This week, Microsoft announced the latest iteration of it’s Surface Pro. This device, called simply the “Surface Pro” (without a version number), seems at first glance to be very similar to the previous Surface Pro 4. And for the most part, it is – unlike previous updates, this one is more of a refresh than a brand new device. However, these smaller, incremental improvements that make up the refresh add up to an overall much better device in Microsoft’s premium Surface Pro line.
Inside, the new Surface Pros are packing the latest seventh-generation Intel Core processors, with the new Kaby Lake architecture and a battery that Microsoft claims will last up to 13.5 hours. This is no small feat, as 13.5 hours is a whole 50% higher than the Surface Pro 4. Additionally, models that use Core m3 and i5 processors will be fanless. Unfortunately, Microsoft still refuses to include a USB-C port in the new device, even though that appears to be the direction the industry is heading in. In fact, the device input/output has not been changed at all, with the new models having the same Surface connector, USB port, and mini DisplayPort as on the Surface Pro 4.
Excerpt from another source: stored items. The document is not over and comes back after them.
At the r2SCAN+U level, VAsO4 (space group I4_1md) shows an average volume per atom of 9.8 Å³ per atom.

According to r²SCAN, MgIn2Ga (space group P4/mmm) has an average volume per atom of 22.2 Å³ per atom.

At the HSE level, Tc5V5O24 (space group P2_12_12) shows an average volume per atom of 15.6 Å³ per atom.

According to r2SCAN+rVV10, NiYLaS5 (space group C2/m) has an average volume per atom of 20.7 Å³ per atom.

According to r²SCAN, SnAg6Co (space group R-3m) has an average volume per atom of 17.4 Å³ per atom.

According to r2SCAN+rVV10, Au3MoP2 (space group P4/mmm) has an average volume per atom of 15.7 Å³ per atom.

According to r2SCAN+rVV10, Ge2Te (space group Ama2) has an average volume per atom of 26.4 Å³ per atom.

According to r2SCAN+rVV10, La4AsO2 (space group C2/m) has an average volume per atom of 24.3 Å³ per atom.

According to r2SCAN+rVV10, MnAg2Se3S (space group P2_1) has an average volume per atom of 21.7 Å³ per atom.

At the r2SCAN+rVV10 level, HfMnCu2S4 (space group C2/c) shows an average volume per atom of 17.9 Å³ per atom.

At the r2SCAN+rVV10 level, AlScNiS4 (space group P4/nmm) shows an average volume per atom of 17.4 Å³ per atom.

According to r2SCAN+rVV10, MoOCl2 (space group Immm) has an average volume per atom of 19.4 Å³ per atom.

At the MS2 level, ZrPt3 (space group R-3m) shows an average volume per atom of 15.9 Å³ per atom. In experiments on ZrPt3 (Pm-3m), the volume is 15.88 Å³/atom (diffraction).

According to r2SCAN+rVV10, MnCrAsF (space group Pmmn) has an average volume per atom of 14.4 Å³ per atom.

According to r2SCAN+U+rVV10, Sn2VO6 (space group P21/c) has an average volume per atom of 11.2 Å³ per atom.

According to r²SCAN, Cu4Ti3O8 (space group P2/c) has an average volume per atom of 12.0 Å³ per atom.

Computed values

DFT-r2SCAN predicts that GeSi7C8 (R3m) (+1.6% biaxial strain in the (0001) plane, other dimensions held) has an average nearest-neighbor distance of 1.899 Å, a minimum distance from Si to its nearest neighbors of 1.889 Å and a longest Si–X distance (X = first-shell neighbor) of 1.921 Å.
DFT-PBE gives PTO (PbTiO₃) (#38) (biaxially strained by +2% in the (001) plane, cell otherwise fixed) an average nearest-neighbor distance of 1.983 Å, a minimum distance from Ti to its nearest neighbors of 1.828 Å and a longest Ti–X distance (X = first-shell neighbor) of 2.023 Å.
DFT-PBEsol gives CGeSi₆ (#6) (biaxially strained by +3% in the (010) plane, cell otherwise fixed) an average nearest-neighbor distance of 2.188 Å, a minimum distance from C to its nearest neighbors of 2.030 Å and a longest C–X distance (X = first-shell neighbor) of 2.150 Å.
PBE+D3(BJ) predicts that ordered GaTe₀.₂₅Se₀.₇₅ (#156) (uniaxial [1-100] strain of +1.5%, laterally clamped) has an average nearest-neighbor distance of 2.497 Å, a minimum distance from Se to its nearest neighbors of 2.510 Å and a longest Se–X distance (X = first-shell neighbor) of 2.523 Å.
DFT-PBEsol predicts that a nanosheet of ordered Ga₀.₅Al₀.₅Te (+0.8% in-plane biaxial strain) has an average nearest-neighbor distance of 2.576 Å, a thickness d from the bottommost to the topmost atom of 5.017 Å, a minimum distance from Al to its nearest neighbors of 2.476 Å and a longest Al–X distance (X = first-shell neighbor) of 2.676 Å.
DFT-PBE gives CsIrLaO₄ (#107) (at the lattice parameters of RbLaIrO₄) an average nearest-neighbor distance of 2.152 Å and a mean Cs-site bond distance (CN = 9) of 2.850 Å.
DFT (LDA) gives a sheet of NbSnS4 an average nearest-neighbor distance of 2.466 Å, a thickness d from the bottommost to the topmost atom of 2.876 Å, an a-axis lattice constant of 3.458 Å, a lattice parameter b of 6.359 Å and a mean Nb-site bond distance (CN = 6) of 2.453 Å.
DFT-PBE predicts that RhCo4Ag (P-6) (+4.5% biaxial strain in the (10-10) plane, other dimensions held) has an average nearest-neighbor distance of 2.559 Å, a minimum distance from Rh to its nearest neighbors of 2.618 Å and a longest Rh–X distance (X = first-shell neighbor) of 2.760 Å.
Calculated properties

Sc2AsO2 in No. 139 / PBEsol / cell volume per atom: 15 Å3/atom
AgPt4 in No. 12 / PET-OMat-S (machine-learned potential) / cell volume per atom: 16 Å3/atom
TlVF3 in No. 221 / SevenNet-0 (machine-learned potential) / VRH shear modulus G: 19.82 GPa / isotropic Young's modulus in the Voigt–Reuss–Hill (VRH) scheme: 53.48 GPa / highest phonon frequency at q = 0 for the cell used in the calculation: 318.4 cm-1 / Poisson's ratio from the Hill-averaged bulk and shear moduli: 0.349 / longitudinal wave speed c_L in a polycrystal: 3.625 km/s / speed of sound (shear waves, polycrystal): 1.745 km/s
ordered Sr0.5Ca0.5F2 in No. 141 / vdW-DF2 / enthalpy of formation: -4.3 eV atom⁻¹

The last significant change inside the new Surface Pro is that certain models will have built-in LTE connectivity for web browsing on the go. The LTE machines will support both micro SIM and eSIM cards, but the exact price of the new models and their release date have not been revealed.
Along with the internal changes, Microsoft is also adding a few features that make the new Surface Pro similar to its high-end all-in-one aimed at creatives, the Surface Studio. The new Pros can tilt up to 165 degrees, letting them lay almost completely flat on a table. Another feature that the Pro is adopting from the Studio is support for the Surface Dial, the handheld dial that can be placed on the screen and used to interact with any app that supports it.
The way the Surface Pro works with the Surface Pen has been tweaked as well. The newest model of the Pen, which will now be sold separately for $99, lets software detect the angle of the pen and use it for features like shading or stroke width. Smaller changes have also been made, like the activation force needed being lowered, the small clip being removed from the side of the new Pens, and optimizations to make drawing feel more fluid.
Even though this newest iteration of the Surface Pro is not revolutionary, the wide range of small changes and refinements make the device more powerful and more fun to use than ever before. Right now, they are available to preorder for $799 and will start shipping on June 15th.